No matter what the critics think, fans say "Star Wars" rocks.
More than 40,000 of them lined up for hours in the rain April 30 to May 2 to attend the "Star Wars" celebration here.
The event was held in an airplane hangar at what used to be Lowry Air Force Base. Many came in fancy rain gear, others in plastic bags, and some just got wet. But they came, they saw, and, yes, they bought T-shirts.
Few of the fans were disgruntled, though they spent hours in the rain waiting to see some of the stars of "Star Wars: Episode 1 - The Phantom Menace." They included young Jake Lloyd, who plays Anakin Skywalker (later to become the dreaded Darth Vader) and Anthony Daniels, who plays the golden robot C-3PO.
Costume designers, an archaeologist, special-effects designers, and the most evil Star Wars villain ever - Darth Maul (Ray Park) - also highlighted the event.
Many fans came mainly to cheer the video documentary and catch glimpses of the movie, which opens May 19. "I'm waiting to see the video. I'll feel like my time was well spent if the documentary is good," said Keith Sprage of Cincinnati, as he stood in line outside for one of the special sessions.

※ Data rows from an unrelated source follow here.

Simulation summary

amorphous Al36Si34Y30 oxynitride with 11% N by r2SCAN+rVV10 (remark: a learned potential made the glass; this method failed its lab check; its conductivities tend to be low) → Allen-Feldman thermal conductivity at 300 K 0.862 W/(m K), thermal diffusivity at 300 K 0.402 mm²/s
amorphous Al56Hf44 oxynitride with 50% N by r2SCAN+rVV10 (remark: a learned potential made the glass; this method failed its lab check; its conductivities tend to be low) → Allen-Feldman thermal conductivity at 300 K 0.795 W/(m K), thermal diffusivity at 300 K 0.337 mm²/s
amorphous Si50Ba25P25 oxide by r2SCAN+rVV10 (remark: a learned potential made the glass; this method failed its lab check; its conductivities tend to be low) → Allen-Feldman thermal conductivity at 300 K 0.503 W/(m K), thermal diffusivity at 300 K 0.286 mm²/s
Bi<sub>29.1</sub>Pb<sub>13.7</sub>O<sub>57.3</sub> glass by r2SCAN+rVV10 (remark: a learned potential made the glass; the cells have voids; this method failed its lab check; its conductivities tend to be low) → Allen-Feldman thermal conductivity at 300 K 0.370 W/(m K), thermal diffusivity at 300 K 0.211 mm²/s
amorphous In92Si8 oxide by r2SCAN+rVV10 (remark: a learned potential made the glass; this method failed its lab check; its conductivities tend to be low) → Allen-Feldman thermal conductivity at 300 K 0.735 W/(m K), thermal diffusivity at 300 K 0.302 mm²/s
Si<sub>16.6</sub>Al<sub>12.1</sub>La<sub>11.7</sub>O<sub>40.5</sub>N<sub>19</sub> glass by r2SCAN+rVV10 (remark: a learned potential made the glass; this method failed its lab check; its conductivities tend to be low) → Allen-Feldman thermal conductivity at 300 K 0.797 W/(m K), thermal diffusivity at 300 K 0.391 mm²/s
boron-nitrogen glass (54 at.% B and 46 at.% N, 2.716 g/cm3) by r2SCAN+rVV10 (remark: a learned potential made the glass; this method failed its lab check; its conductivities tend to be low) → Allen-Feldman thermal conductivity at 300 K 1.88 W/(m K), thermal diffusivity at 300 K 0.813 mm²/s
SiC<sub>0.724</sub> glass (2.481 g/cm3) by r2SCAN+rVV10 (remark: a learned potential made the glass; this method failed its lab check; its conductivities tend to be low) → Allen-Feldman thermal conductivity at 300 K 1.00 W/(m K), thermal diffusivity at 300 K 0.529 mm²/s
Si<sub>20.8</sub>Zr<sub>8</sub>Mg<sub>7.6</sub>O<sub>60.4</sub>N<sub>3.2</sub> glass by r2SCAN+rVV10 (remark: a learned potential made the glass; this method failed its lab check; its conductivities tend to be low) → Allen-Feldman thermal conductivity at 300 K 0.883 W/(m K), thermal diffusivity at 300 K 0.415 mm²/s
germanium-arsenic-selenium-sulfur glass (8 at.% Ge, 28 at.% As, 59 at.% Se and 5 at.% S) by r2SCAN+rVV10 (remark: a learned potential made the glass; this method failed its lab check; its conductivities tend to be low) → Allen-Feldman thermal conductivity at 300 K 0.146 W/(m K), thermal diffusivity at 300 K 0.109 mm²/s
Hf<sub>32</sub>Si<sub>5.7</sub>O<sub>36.1</sub>N<sub>26.2</sub> glass by r2SCAN+rVV10 (remark: a learned potential made the glass; this method failed its lab check; its conductivities tend to be low) → Allen-Feldman thermal conductivity at 300 K 0.750 W/(m K), thermal diffusivity at 300 K 0.315 mm²/s
Hf<sub>12.3</sub>Al<sub>10.9</sub>Si<sub>9.1</sub>Zr<sub>2.8</sub>O<sub>64.9</sub> glass by r2SCAN+rVV10 (remark: a learned potential made the glass; this method failed its lab check; its conductivities tend to be low) → Allen-Feldman thermal conductivity at 300 K 0.765 W/(m K), thermal diffusivity at 300 K 0.338 mm²/s
germanium-tellurium-sulfur glass (24 at.% Ge, 44 at.% Te and 32 at.% S) by r2SCAN+rVV10 (remark: a learned potential made the glass; the alloy has partly unmixed; this method failed its lab check; its conductivities tend to be low) → Allen-Feldman thermal conductivity at 300 K 0.133 W/(m K), thermal diffusivity at 300 K 0.109 mm²/s
amorphous Al76Ba12Sr12 oxynitride with 31% N by r2SCAN+rVV10 (remark: a learned potential made the glass; this method failed its lab check; its conductivities tend to be low) → Allen-Feldman thermal conductivity at 300 K 0.877 W/(m K), thermal diffusivity at 300 K 0.417 mm²/s
Si<sub>23.8</sub>P<sub>5.4</sub>Ca<sub>4.8</sub>O<sub>66</sub> glass by r2SCAN+rVV10 (remark: a learned potential made the glass; the cells have voids; this method failed its lab check; its conductivities tend to be low) → Allen-Feldman thermal conductivity at 300 K 0.824 W/(m K), thermal diffusivity at 300 K 0.464 mm²/s
amorphous In35Zn25Ge21Sn19 oxide by r2SCAN+rVV10 (remark: a learned potential made the glass; this method failed its lab check; its conductivities tend to be low) → Allen-Feldman thermal conductivity at 300 K 0.730 W/(m K), thermal diffusivity at 300 K 0.293 mm²/s
amorphous In54Sn46 oxide by r2SCAN+rVV10 (remark: a learned potential made the glass; this method failed its lab check; its conductivities tend to be low) → Allen-Feldman thermal conductivity at 300 K 0.802 W/(m K), thermal diffusivity at 300 K 0.326 mm²/s
germanium-antimony-selenium glass (24 at.% Ge, 40 at.% Sb and 36 at.% Se) by r2SCAN+rVV10 (remark: a learned potential made the glass; this method failed its lab check; its conductivities tend to be low) → Allen-Feldman thermal conductivity at 300 K 0.156 W/(m K), thermal diffusivity at 300 K 0.116 mm²/s
gallium-germanium-selenium glass (19 at.% Ga, 28 at.% Ge and 53 at.% Se) by r2SCAN+rVV10 (remark: a learned potential made the glass; this method failed its lab check; its conductivities tend to be low) → Allen-Feldman thermal conductivity at 300 K 0.222 W/(m K), thermal diffusivity at 300 K 0.148 mm²/s
Si<sub>29</sub>Zr<sub>4.3</sub>O<sub>66.7</sub> glass by r2SCAN+rVV10 (remark: a learned potential made the glass; the cells have voids; this method failed its lab check; its conductivities tend to be low) → Allen-Feldman thermal conductivity at 300 K 0.834 W/(m K), thermal diffusivity at 300 K 0.494 mm²/s
C:H glass (9 at.% H, 3.464 g/cm3) by r2SCAN+rVV10 (remark: a learned potential made the glass; the glass is under strong stress; this method failed its lab check; its conductivities tend to be low) → Allen-Feldman thermal conductivity at 300 K 2.61 W/(m K), thermal diffusivity at 300 K 1.36 mm²/s
amorphous Al61Sr25Ti14 oxide by r2SCAN+rVV10 (remark: a learned potential made the glass; this method failed its lab check; its conductivities tend to be low) → Allen-Feldman thermal conductivity at 300 K 0.937 W/(m K), thermal diffusivity at 300 K 0.424 mm²/s
amorphous Si92O8 at 2.261 g/cm³ by r2SCAN+rVV10 (remark: a learned potential made the glass; this method failed its lab check; its conductivities tend to be low) → Allen-Feldman thermal conductivity at 300 K 0.751 W/(m K), thermal diffusivity at 300 K 0.455 mm²/s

"Cons," as science-fiction conventions are called, are the gathering place for sci-fi fans. But this one is special, says Star Wars fan club president Dan Madsen, who organized the event, because the new "Star Wars" is the most anticipated film in history.
And the fans will tell you, there is good reason for their fidelity. "We didn't grow up with King Arthur, we grew up with 'Star Wars,' " says Brandon Eckert of Fort Collins, Colo. "['Stars Wars' creator George] Lucas calls it a legend for our generation.... This film also speaks of the good and evil in everyone, that you must choose to be good." While the mythic dimension gives the story size and a certain grandeur, it is the "moral message hidden in the details," as Mr. Eckert puts it, that fans say make the stories last for viewers.
"Lucas drew on the writings of Joseph Campbell, and it shows through in his characterizations," says Gary Nelson of Denver, who attended with his wife, Amy. Both were elaborately dressed as Klingons of "Star Trek" fame. "It's a good fun adventure about the triumph of good over evil."
"I like the story too, because of the concept of good versus evil," says Mike of Culver City, Calif. He came dressed as a TIE Fighter pilot and shared his encyclopedic knowledge of special effects.
With a Star Wars movie, "You go for the special effects and the adventure, and to see a light saber battle in the end," Eckert says.
"But afterward, you can't help but reflect on it. Most movies end up too preachy or too action-y, but with "Star Wars" there's a blend. You have the ruthless Darth Vader and then you have Obi-Wan Kenobi, who gives himself up for the good of his friends. These are universal concepts. It's down on our level - don't get into fear, don't get into hatred."
Eckert's wife, Mariah (both are students at Colorado State University), adds, "Most movies are so complicated - you don't know who's good and who's bad through most of the movie. I think people like to know who they're cheering for."
Artist Jeffery Carlisle of Columbus, Ohio, has made elaborate drawings of the film's props and models. "It's a wonderful, simple story - children can follow it very easily," he says of the three movies in the series. "There are very defined differences between good and evil."
Fan-club president Madsen sees many positive messages: "Luke has a hard time believing that Yoda could possibly be one of the most powerful Jedi Knights ever, because he judged him by what he appears to be rather than what he really is on the inside. So [the film] is saying, you shouldn't judge a person by their looks."
Adds John of Aurora, Colo., "There is a message about commitment to something bigger than yourself."
Besides the triumph of good over evil and other positive moral messages, fans also point to the fully realized world that Star Wars has created as the most inviting quality of the movies.
"It's the attention to detail. The visual concept George Lucas built up around this imaginary world is very robust, very complete," says Mr. Sprage.
"I saw [the first movie in the series] 'Star Wars' the summer it came out - I was 4," says Mr. Carlisle. "I haven't been able to dream or imagine anything the same way since.
"For one thing, it is the clarity of the images - they really make an impression."